Task => Filter this listing down to the lines that contain the word "gaseous", and copy them.

_____

According to WC, the V_Sr (q = 0) defect in strontium lead telluride (SrPb3Te4) in #65 (32-atom host supercell) has a theoretical widest DOS gap near the Fermi level EF of 1.001 eV and a theoretical E_gap (HOMO-LUMO) of 0.000 eV. According to r2SCAN, the (100) surface of rutile MgF2 in P42/mnm (13.9 Å film) has an E_vac − E_CBM of 2.47 eV. According to r2SCAN, Cu21Si2Ge in Immm has an average distance from Ge to its 12 nearest neighbors of 2.570 angstrom. According to HSE06, a neutral Cu-on-Zn antisite in NiCuZnAl in P4mm (32-atom cell, from the pure elements) (remark: doubtful: it includes the strain energy of another functional's geometry) has an energy of formation of 0.29 eV. At the r2SCAN level, the (001) intermetallic LaAuZn2 surface in #63 (d_slab = 13.5 Å) shows a density of states within about 0.2 eV of the Fermi energy of 0.663 states/eV per atom. At the PBEsol level, the Pt_Pd defect in intermetallic La2Pd2In in #127 (1 in every 12 substituted) shows a density of states within about 0.4 eV of the Fermi energy of 0.654 states/eV per atom. According to HSE06, intermetallic CaLaIr in #62 has a density of states within about 0.4 eV of the Fermi energy of 0.421 states/eV per atom. At the LDA level, the (110) ordered Ta0.5Nb0.5Mo surface in #123 (d_slab = 6.8 Å) (remark: doubtful: it includes the strain energy of another functional's geometry) shows an E_surf of 3.17 J/m^2. At the r2SCAN level, the (110) intermetallic Sc2ZrPd surface in #123 (d_slab = 9.3 Å) shows a density of states within about 0.2 eV of the Fermi energy of 0.904 states/eV per atom. At the r2SCAN level, intermetallic Pd2Au8Ag in #12 shows a cell parameter a of 14.65 angstrom, a lattice constant b of 4.094 angstrom, a cell parameter along the c axis of 6.464 angstrom, a density of 16.88 g/cm3, an average nearest-neighbor distance of 2.848 angstrom and an angle β between the conventional lattice vectors a and c of 105.7 deg. According to B3PW91, the Sc_Ga defect in beta-GaS in #194 (1 in every 16 substituted) has a theoretical widest DOS gap near the Fermi level EF of 2.592 eV and a theoretical E_gap (HOMO-LUMO) of 2.592 eV. Experiment gives undoped GaS (P63/mmc) a band gap of 2.5 eV. At the MS-B86bl level, the (100) intermetallic La2AgGa2 surface in #127 (d_slab = 7.1 Å) shows an electron work function of 2.70 eV. At the rMS-RPBEl level, In2Sb4O8BrCl in I4/mmm shows a CBM effective mass of 0.27 m₀. According to PET-OMAD-S (machine-learned potential), MgCdSSe in #123 (remark: without LO-TO splitting) has a highest-frequency Γ mode without LO–TO splitting of 232 cm^-1. At the PBEsol level, a (100) slab of tantalum tungsten boride (Ta2WB2) in #127 (d_slab = 9.1 Å) shows an electron work function of 4.32 eV. According to r2SCAN, strontium copper oxide (Sr2Cu3O5) in #65 has a ΔHf of -1.71 eV/atom. According to HISS+SOC, a (010) slab of strontium platinum indium antimonide (SrPt2InSb) in #11 (d_slab = 4.5 Å) (remark: doubtful) has an electron work function of 3.28 eV. At the r2SCAN level, a neutral In-on-P antisite (site 4 of 4) in In8P4As3Sb in P3m1 (48-atom cell, from the pure elements) (remark: doubtful) shows an energy of formation of 2.15 eV. According to HSE06, the V_Ta (q = 0) defect in zinc tantalum nitride (ZnTa2N4) in #227 (28-atom host supercell) (remark: doubtful: the moment doesn't fit the electron count, so bands are partly filled on this k-mesh) has a theoretical E_gap (HOMO-LUMO) of 0.000 eV, a total magnetic moment per cell of 2.75 Bohr magnetons and a maximum local spin moment of 0.490 Bohr magnetons. At the PBEsol level, the (010) surface of LiLa2SbO6 in P21/c (5.7 Å film) shows an E_surf of 1.16 J/m^2. According to r2SCAN, ordered BaSe1.5S0.5 in #1 has a ΔHf of -1.64 eV/atom. At the r²SCAN+SOC level, intermetallic TiTa in #65 shows a density of states within about 0.2 eV of the Fermi energy of 1.564 states/eV per atom. According to r²SCAN+SOC, Mg substituting for Al (next to 4 Sb) in GaAl2PSb2 in P3m1 (1 in 18) (remark: doubtful: it includes the strain energy of another functional's geometry) has an energy of substitution of 0.46 eV. According to PBEsol, the (001) intermetallic Eu5Pd2 surface in #15 (d_slab = 3.8 Å) (remark: doubtful) has a density of states within about 0.2 eV of the Fermi energy of 2.844 states/eV per atom.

Computed values

* Zr5CdPb3 [No. 193]: HSEsol density of states within about 0.4 eV of the Fermi level 0.595 states/eV per atom
* Sc2Ti2BiSb [No. 63]: SG4 density of states within about 0.4 eV of the Fermi level 1.102 states/eV per atom, energy relative to the I4mm order 3.123 meV/atom
* Lu6TaO12 [No. 148], using the Y6TaO12 cell parameters: DFT (PBEsol) (remark: doubtful: the average over energy may be far from the value at the Fermi level itself, and can even change the other way) density of states within about 0.4 eV of the Fermi level 0.566 states/eV per atom
* V6MnCo [No. 65], biaxially strained by -0.75% in the (010) plane: HISS density of states within about 0.4 eV of the Fermi level 0.668 states/eV per atom
* In6N3P2As [No. 25]: r2SCAN+D4 density of states within about 0.4 eV of the Fermi level 0.168 states/eV per atom
* Sc3SnO2 [P63/mmc], +2.25% shear strain between [0001] and [1-100]: DFT (PBEsol) density of states within about 0.4 eV of the Fermi level 0.489 states/eV per atom, energy relative to the unstrained cell 1.926 meV/atom, shear stress 1.936 GPa
* ZrSnPt3Se10 [No. 156]: DFT-LDA density of states within about 0.4 eV of the Fermi level 0.200 states/eV per atom
* VPtGa [No. 63], -1.5% [010] uniaxial strain: HSE12s density of states within about 0.4 eV of the Fermi level 0.264 states/eV per atom, largest spin moment on one atom 2.253 μB
* Zr3O5 [No. 15]: r2SCAN-L (remark: doubtful: the average over energy may be far from the value at the Fermi level itself, and can even change the other way) density of states within about 0.4 eV of the Fermi level 0.285 states/eV per atom
* ScTiHf2Pd12 [No. 139], -1.5% [100] uniaxial strain: SOGGA density of states within about 0.4 eV of the Fermi level 0.192 states/eV per atom, energy relative to the unstrained cell 3.036 meV/atom, uniaxial stress, positive in tension -4.441 GPa
* Nb2V2Pt [No. 10]: AM05 density of states within about 0.4 eV of the Fermi level 1.169 states/eV per atom
* AlB2-type MnB2, shear strain of +1.12% between the [1-100] and [0001] directions: r2SCAN meta-GGA density of states within about 0.4 eV of the Fermi level 0.144 states/eV per atom, energy relative to the unstrained cell 0.393 meV/atom, shear stress 1.412 GPa
* Nb3AlN2 [No. 194], biaxially strained by -2% in the (0001) plane: HSE06 hybrid DFT density of states within about 0.4 eV of the Fermi level 0.519 states/eV per atom, energy relative to the unstrained cell 10.67 meV/atom, mean in-plane stress, positive in tension -0.676 GPa
* CaIn5O8 [F-43m], at 15 GPa: MS2 density of states within about 0.4 eV of the Fermi level 0.078 states/eV per atom
* MnBPb [P21/m], spins parallel: DFT (PBEsol) density of states within about 0.4 eV of the Fermi level 0.692 states/eV per atom, spin polarisation near the Fermi level -27.20 %, largest spin moment on one atom 2.043 μB
* Ca2CoAu3 [No. 12]: DFT (PBEsol) density of states within about 0.4 eV of the Fermi level 0.876 states/eV per atom, shear modulus (Hill average) 33.69 GPa, Young's modulus (Hill average) 90.40 GPa, highest zone-centre vibration of the computed cell 220.5 cm⁻¹, largest spin moment on one atom 1.064 μB, Poisson's ratio (Hill average) 0.342
* TiFe4Al8 [No. 139], at p = 5 GPa: DFT (PBEsol) density of states within about 0.4 eV of the Fermi level 0.580 states/eV per atom, spin polarisation near the Fermi level -12.17 %, shear modulus (Hill average) 101.1 GPa, Young's modulus (Hill average) 250.8 GPa, elastic constant C11 335.3 GPa, elastic constant C12 77.40 GPa
* ordered Sc2Ni3Sn0.5Ge1.5 [No. 6], at p = 4.5 GPa: r2SCAN meta-GGA density of states within about 0.4 eV of the Fermi level 0.616 states/eV per atom
* La4Sc4Ge4CN [No. 65]: DFT (PBEsol) density of states within about 0.4 eV of the Fermi level 0.497 states/eV per atom
* ordered Sn1.25Si0.75Pb [No. 156]: HSE06 hybrid DFT density of states within about 0.4 eV of the Fermi level 0.131 states/eV per atom
* C14 TiCr2: vdW-DF3-opt1 density of states within about 0.4 eV of the Fermi level 0.790 states/eV per atom
* Ti10Mn8FeMo [No. 139]: r2SCAN meta-GGA (remark: doubtful: the cells may be in different spin or electronic states, so their differences needn't come from the stated change) density of states within about 0.4 eV of the Fermi level 1.280 states/eV per atom
* NbWB2 [No. 1], P1 ordering, 60% unlike pairs: DFT-LDA density of states within about 0.4 eV of the Fermi level 0.352 states/eV per atom
* Ti3V3MoMn [No. 148]: DFT (PBEsol) density of states within about 0.4 eV of the Fermi level 1.166 states/eV per atom, shear modulus (Hill average) 19.49 GPa, Young's modulus (Hill average) 56.31 GPa, elastic constant C11 198.7 GPa, elastic constant C12 190.8 GPa, elastic constant C13 134.7 GPa
* Co4CuSe8 [No. 216], biaxially strained by +1% in the (111) plane: GAM density of states within about 0.4 eV of the Fermi level 0.723 states/eV per atom, energy relative to the unstrained cell 0.756 meV/atom, mean in-plane stress, positive in tension 0.743 GPa
* MnFePtNi9 [No. 99]: DFT (PBEsol) density of states within about 0.4 eV of the Fermi level 1.199 states/eV per atom, spin polarisation near the Fermi level -29.14 %, largest spin moment on one atom 3.192 μB
* TaV3Au8 [Immm]: DFT (PBEsol) (remark: doubtful) density of states within about 0.4 eV of the Fermi level 0.634 states/eV per atom, spin polarisation near the Fermi level 6.81 %, largest spin moment on one atom 1.514 μB
* Sc8ZrN6 [No. 148]: r2SCAN meta-GGA density of states within about 0.4 eV of the Fermi level 0.357 states/eV per atom
* Cu2WSe5 [No. 12]: DFT (PBEsol) density of states within about 0.4 eV of the Fermi level 0.460 states/eV per atom
* NiCu3Al8 [No. 21], at p = 12 GPa: WC density of states within about 0.4 eV of the Fermi level 0.350 states/eV per atom
* beta-Co2P2O7, FM configuration: DFT-LDA density of states within about 0.4 eV of the Fermi level 0.600 states/eV per atom, spin polarisation near the Fermi level -97.71 %, largest spin moment on one atom 2.572 μB
* In2B4PSb5 [No. 156], biaxially strained by +0.75% in the (0001) plane: HLE17 density of states within about 0.4 eV of the Fermi level 0.341 states/eV per atom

DFT results

We ran r2SCAN+rVV10 on B2 NiAl (Pm-3m) and found that its volume per atom is 11.7 Å^3/atom. In the lab, it shows a volume of 11.96 Å³/atom (diffraction).
We ran BLYP on AlCu (P-6m2) (on the lattice of TiCu) and found that its computed band-gap energy is 0.00 eV. When unstrained AlCu (body-centered orthorhombic) is measured, the band gap is 0 eV (metallic, no gap).
We ran DFT-PBEsol on CsRbW4O12 (F-43m) and found that its D(E) averaged from about 0.4 eV below to about 0.4 eV above EF is 0.504 states/eV per atom.
When hcp Ru (P63/mmc) is calculated with r2SCAN+D3(BJ) (remark: without LO-TO splitting), the highest Γ-point phonon frequency is 265 1/cm.
We ran DFT-PBEsol on Li6CdCl8 (Fm-3m) and found that its electron effective mass is 0.47 m₀.
When PtNiGeSi (Pm) (-2% biaxial strain in the (010) plane) is calculated with DFT-PBE, the unit-cell parameter a is 5.326 Å, the b-axis length is 3.659 Å, the cell length c is 5.890 Å, the mass density is 10.26 g/cm³, the mean nearest-neighbor separation is 2.367 Å and the min. Ni–1NN distance is 2.276 Å.
When spinel ZnGa2O4 is calculated with DFT-PBEsol, the volume per atom is 10.4 Å^3/atom.
We ran DFT-PBEsol on hexagonal diamond Sn (-2% biaxial strain in the (11-20) plane) and found that its volume per atom is 34.0 Å^3/atom. Measurements on unstrained Sn (I41/amd) find a volume of 27.05 Å³/atom (diffraction).
We ran DFT-PBEsol on antiperovskite Ca3PbO (at 1 GPa) and found that its volume per atom is 21.8 Å^3/atom. When Ca3PbO (Pm-3m) at ambient pressure is measured, the volume is 22.77 Å³/atom (diffraction).
We ran PET-OMat-S (machine-learned potential) on a sheet of HfTiSe2Te2 (+2.4% uniaxial strain in its plane, at right angles to a shortest lattice vector) and found that its E(ε) − E(0) is 3.426 meV atom⁻¹ and its uniaxial stress (tension positive) is 1.119 N/m.
We ran DFT-PBEsol on Zn2InAl3O8 (R-3m) (at 4 GPa) and found that its hole effective mass (harmonic mean over directions) is 1.763 m₀.
When α-CsSnBr3 (at 0.5 GPa) is calculated with PET-OMat-S (machine-learned potential), the volume per atom is 40.1 Å^3/atom.
We ran PET-OMat-S (machine-learned potential) on SiGe (P-6m2) and found that its volume per atom is 22.0 Å^3/atom.
We ran DFT-r2SCAN on a freestanding sheet of HfBiCl (+2% biaxial strain in its plane) and found that its D(E) averaged from about 0.2 eV below to about 0.2 eV above EF is 0.575 states/eV per atom and its average in-plane stress σ2D (+ tensile, − compressive) is 1.938 N/m.
We ran DFT-PBEsol on Bi2InGaO6 (P-6m2) (at 6 GPa) and found that its volume per atom is 13.8 Å^3/atom.
When SbTe (Fm-3m) (on the lattice of BiTe) is calculated with DFT-PBEsol, the mean nearest-neighbor separation is 3.198 Å and the mean bond length between the Sb site and its 6 nearest neighbours is 3.198 Å.
When Co2NiNb2O8 (C2/c) is calculated with PBE+U, the unit-cell parameter a is 19.15 Å, the b-axis length is 5.983 Å, the cell length c is 5.178 Å and the ∠(a, c) of the conventional cell is 91.10 degrees.
When NbV (Cmmm) (-1.2% biaxial strain in the (010) plane) is calculated with MACE-MPA-0 (machine-learned potential), the volume per atom is 15.8 Å^3/atom.
We ran DFT-PBE on HgZnTe2 (P-4m2) (-3% uniaxial strain along [001]) (remark: without LO-TO splitting) and found that its highest Γ-point phonon frequency is 161 1/cm.
We ran DFT-PBEsol on MnPO4 (Cmcm) (+2% biaxial strain in the (001) plane) (remark: doubtful: it includes the strain energy of another functional's geometry) and found that its E(ε) − E(0) is 13.14 meV atom⁻¹.
We ran LAK on WZ InP and found that its transverse acoustic velocity vT in polycrystalline form is 2.527 km s⁻¹ and its elastic-constant Debye temperature TD is 281.4 K. Measurements on InP (F-43m) find a Debye temperature of 425 K. Measurements on InP (zincblende, F-43m) find a transverse speed of sound of 3.1 km/s (300 K).
We ran PET-MAD-S 1.6 (machine-learned potential) on Ru3AgS3 (P63/m) and found that its lowest optical-branch frequency at the BZ center (negative for an imaginary mode) is 51.74 1/cm.
We ran DFT-PBE on Fe2Sb (P4/nmm) and found that its D(E) averaged from about 0.2 eV below to about 0.2 eV above EF is 0.801 states/eV per atom, its electron spin polarization in an energy window around EF is -32.30 % and its maximum site-projected spin moment is 2.536 μB.
When PbSiCSn (Cm) (at 1.5 GPa) is calculated with DFT-PBEsol (remark: doubtful: the cells may differ in a second way, such as a distortion that only some of them made, so their differences needn't come from the stated change), the unit-cell parameter a is 26.61 Å, the cell length c is 5.703 Å, the mass density is 7.635 g/cm³ and the volumetric strain is -3.836 %.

Computed values

formula & case & method & remark & 0 K thermochemical threshold energy [eV] \\
\hline
Fe(CO)2⁺ formation from gas-phase FeCl(CO)2 (e⁻ + FeCl(CO)2 → Fe(CO)2⁺ + Cl + 2e⁻) & - & CCSD(T)//ωB97X-D3(BJ) & not checked against measurements; a ground state's spin is unsure & 10.64 \\
gas-phase dissociative ionization e⁻ + CuCl(CNMe) → CuCl + CNMe⁺ + 2 e⁻ & CNMe: methyl isocyanide & B2GP-PLYP-D3(BJ)//ωB97X-D3(BJ) & not checked against measurements & 13.69 \\
dissociative electron attachment to gas-phase WCl2(OH) yielding Cl⁻ and WCl(OH) & - & r²SCAN-D4//ωB97X-D3(BJ) & not checked against measurements; a ground state's spin is unsure & 1.18 \\
the gas-phase dissociative electron attachment e⁻ + SrCp2 → SrCp + Cp⁻ & - & B2GP-PLYP-D3(BJ)//ωB97X-D3(BJ) & not checked against measurements & 2.09 \\
electron-induced cleavage of a free Co(CO)(NO)(PH3) molecule into neutral Co(NO)(PH3), the CO⁺ fragment ion and 2 outgoing electrons & - & r²SCAN-D4//ωB97X-D3(BJ) & not checked against measurements & 15.97 \\
dissociative electron attachment to gas-phase TeOCl2 yielding Cl⁻ and TeOCl & - & CCSD(T)//ωB97X-D3(BJ) & not checked against measurements & -0.88 \\
the gas-phase dissociative electron attachment e⁻ + SnH(NH2)2 → Sn(NH2)2⁻ + H & - & PBE0-D3(BJ)//ωB97X-D3(BJ) & not checked against measurements & 0.93 \\
fragmentation of gaseous HCNH into NH and CH⁻ upon electron capture & parent molecule: iminomethyl radical & B2GP-PLYP-D3(BJ)//ωB97X-D3(BJ) & not checked against measurements & 5.77 \\
dissociative electron attachment to gas-phase C2F3Br yielding F⁻ and CF2CBr & parent molecule: bromotrifluoroethylene & ωB97M-V//ωB97X-D3(BJ) & not checked against measurements & 1.73 \\
the gas-phase ion-pair formation e⁻ + GaF3(PMe3) → GaF3⁻ + PMe3⁺ + e⁻ & - & r²SCAN-D4//ωB97X-D3(BJ) & not checked against measurements & 7.35 \\
ZnCl⁻ formation through loss of neutral GeH3 in DEA to gaseous Zn(GeH3)Cl & - & CCSD(T)//ωB97X-D3(BJ) & not checked against measurements & 0.90 \\
gas-phase dissociative ionization e⁻ + SnMe2(NH2)2 → SnMe(NH2)2 + CH3⁺ + 2 e⁻ & - & r²SCAN-D4//ωB97X-D3(BJ) & not checked against measurements & 12.63 \\
gas-phase ion-pair dissociation e⁻ + AlFBr → AlF⁺ + Br⁻ + e⁻ & - & r²SCAN-D4//ωB97X-D3(BJ) & not checked against measurements & 8.67 \\
gas-phase ion-pair formation e⁻ + SiCpH → SiCp⁺ + H⁻ + e⁻ & - & PBE0-D3(BJ)//ωB97X-D3(BJ) & not checked against measurements & 7.38 \\
gas-phase dissociative electron attachment e⁻ + AlMe(OMe)2 → Al(OMe)2 + CH3⁻ & - & B2GP-PLYP-D3(BJ)//ωB97X-D3(BJ) & not checked against measurements & 3.56 \\
gas-phase electron-impact dissociative ionization InH(NH3) + e⁻ → H⁺ + In(NH3) + 2e⁻ & - & r²SCAN-D4//ωB97X-D3(BJ) & not checked against measurements & 16.12 \\
gas-phase ion-pair formation e⁻ + SnMe → Sn⁺ + CH3⁻ + e⁻ & - & PBE0-D3(BJ)//ωB97X-D3(BJ) & not checked against measurements & 9.45 \\
gas-phase dissociative electron attachment e⁻ + MeSH → CH2SH⁻ + H & parent molecule: methanethiol & r²SCAN-D4//ωB97X-D3(BJ) & not checked against measurements & 3.39 \\
the gas-phase dissociative ionization e⁻ + IrOCl → IrCl⁺ + O + 2 e⁻ & - & ωB97M-V//ωB97X-D3(BJ) & not checked against measurements; unsure, as CCSD(T) disagrees & 13.95 \\
gas-phase dissociative electron attachment e⁻ + PMe2(NEt2) → PMe2⁻ + NEt2 & - & PBE0-D3(BJ)//ωB97X-D3(BJ) & not checked against measurements & 2.29 \\
gas-phase dissociative electron attachment e⁻ + AlMe(NEt2) → Al(NEt2) + CH3⁻ & - & r²SCAN-D4//ωB97X-D3(BJ) & not checked against measurements & 1.89 \\
gas-phase electron-impact dissociative ionization SOCl2 + e⁻ → O⁺ + SCl2 + 2e⁻ & - & B2GP-PLYP-D3(BJ)//ωB97X-D3(BJ) & not checked against measurements & 17.97 \\
gas-phase dissociative ionization e⁻ + MeCpH → C6H7⁺ (SMILES [CH2]C1=CC=CC1) + H + 2 e⁻ & parent molecule: 1-methylcyclopentadiene & ωB97M-V//ωB97X-D3(BJ) & - & 10.37 \\
gas-phase electron-impact dissociative ionization SiF(NCO) + e⁻ → F⁺ + Si(NCO) + 2e⁻ & - & PBE0-D3(BJ)//ωB97X-D3(BJ) & not checked against measurements & 23.54 \\
gas-phase dissociative ionization e⁻ + TiCl3(StBu) → TiCl3 + StBu⁺ (rearranged) + 2 e⁻ & - & PBE0-D3(BJ)//ωB97X-D3(BJ) & not checked against measurements & 9.01 \\
gas-phase ion-pair formation e⁻ + TiCl(OMe)2 → TiCl(OMe)⁺ + OCH3⁻ + e⁻ & - & B2GP-PLYP-D3(BJ)//ωB97X-D3(BJ) & not checked against measurements & 10.26 \\
ion-pair production in the gas phase (e + [InCl3]2 → InCl3⁺ + InCl3⁻ + e) & - & r²SCAN-D4//ωB97X-D3(BJ) & not checked against measurements & 9.56 \\
gas-phase ion-pair formation e⁻ + In(OMe)2 → In(OMe)⁺ + OCH3⁻ + e⁻ & - & B2GP-PLYP-D3(BJ)//ωB97X-D3(BJ) & not checked against measurements & 7.93 \\
AlH⁻ formation through loss of neutral H2O in DEA to gaseous AlH(OH2) & - & r²SCAN-D4//ωB97X-D3(BJ) & not checked against measurements; a structure keeps a stray imaginary mode & 0.01 \\
gas-phase ion-pair formation e⁻ + Ru(CO)4(NCMe) → Ru(CO)4⁻ + MeCN⁺ + e⁻ & NCMe: acetonitrile & B2GP-PLYP-D3(BJ)//ωB97X-D3(BJ) & not checked against measurements & 11.03 \\
breakup of a free Y(NH2) molecule into atomic yttrium and NH2⁻ on electron capture & - & CCSD(T)//ωB97X-D3(BJ) & not checked against measurements; an atom's spin-orbit lowering may be too small & 3.64 \\
gas-phase ion-pair dissociation e⁻ + OCH2CF3 → CF3CHO⁺ + H⁻ + e⁻ & parent molecule: 2,2,2-trifluoroethoxyl radical & B2GP-PLYP-D3(BJ)//ωB97X-D3(BJ) & not checked against measurements & 11.56 \\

_____

Answer space =>
fragmentation of gaseous HCNH into NH and CH⁻ upon electron capture & parent molecule: iminomethyl radical & B2GP-PLYP-D3(BJ)//ωB97X-D3(BJ) & not checked against measurements & 5.77 \\
ZnCl⁻ formation through loss of neutral GeH3 in DEA to gaseous Zn(GeH3)Cl & - & CCSD(T)//ωB97X-D3(BJ) & not checked against measurements & 0.90 \\
AlH⁻ formation through loss of neutral H2O in DEA to gaseous AlH(OH2) & - & r²SCAN-D4//ωB97X-D3(BJ) & not checked against measurements; a structure keeps a stray imaginary mode & 0.01 \\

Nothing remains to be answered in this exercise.